You mainly worked in the field of human promotion. What does this entail?
Human promotion is supporting people in the discovery of human values that are not yet present in their culture. I endeavoured to help them develop a new feeling for values, for aspects they did not appreciate. It is a long journey. In a way, we missionaries have worked too much. In planning and building our missions, we considered our needs. We built beautiful structures, bringing technology and methodology unknown to locals. We checked that everything was made to perfection. Perhaps we could have gone slower. This would have helped our workers learn from simplicity and would have given them time to digest what they were learning. In any case, we also did plenty of work preparing people for the future; something very important now that South Sudan needs all kind of skills in order to develop.
Besides being a teacher you are a missionary. How did you evangelise through your work?
I do not know exactly how to answer this question. Certainly, I evangelised through daily encounters, in talking to people. I did not make great proclamations, I expressed my faith with my work. I especially shared time with the elders of the various missions where I was. There I could talk to them and challenge them to be good leaders: those leaders who do not take advantage of their position in society but look after the good of their people. I believe that when you help people realize the importance of being brothers and sisters you have already preached the Gospel.

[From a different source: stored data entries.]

Learned estimates of DFT results for materials that may not exist (not calculations):

ML-r²SCAN+rVV10 predicts that LiKHPO3 (C2) has a shear modulus of 19.3 GPa.

ML-r²SCAN gives amorphous silicon aluminum oxynitride (Al/(Si+Al) = 0.47, N/(N+O) = 0.26) (remark: a learned potential made the glass) a predicted gap with tail states of 3.63 eV.

ML-r²SCAN+rVV10 with HSE06 band edges gives orthorhombic Sc2S3 (001) deposited on tetragonal PbClF (001) a valence offset (film less substrate) of 2.11 eV.

ML-r²SCAN+rVV10 with HSE06 band edges predicts that Fm-3m Co2MnSi(111) on Fm-3m MnS(100) (remark: this method failed a lab check) has an electron barrier of 1.36 eV.

ML-HSE06+D3 gives a neutral S vacancy in AgGePS (Pca21) (S-rich) a defect formation energy of 1.78 eV.

ML-r²SCAN+rVV10 predicts that UCaBa2O6 (P21) has a bulk modulus of 102 GPa.

ML-r²SCAN predicts that the (121) surface of Ba4Bi4As (I-4) has a surface energy of 0.38 J/m².

ML-r²SCAN+rVV10 predicts that BiCaNaBr6 (P21/c) has a bulk modulus of 18.3 GPa.

ML-HSE06 predicts that the (0001) surface of Gd4Y2Te3O15 (P31m) (from the bulk band edges) has an ionization potential of 5.60 eV.

ML-r²SCAN gives LaN2 (Cmc21) a mean linear thermal expansion at 300 K of 11.1 ppm/K.

ML-r²SCAN with HSE06 band edges gives the InGaP2 (001)/ScAu interface (remark: this method failed a lab check) an electron barrier of 0.57 eV.

ML-r²SCAN predicts that dilute-limit Mo incorporation in bcc tantalum has a heat of solution from its element of -0.34 eV.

Where is South Sudan going?
No one really knows. Rivers of ink have been used by ‘experts’ to theorize about the future of this country. We should not forget that South Sudan is a new country; that prior to independence it fought a bitter civil war for the better part of half a century. Today we see many contradictions. There are cases of real heroism on the side of the people, but also cases of mismanagement and corruption. The Church is helping in this journey. Personally, I believe that South Sudan will find the way to join the community of African nations which is where it belongs.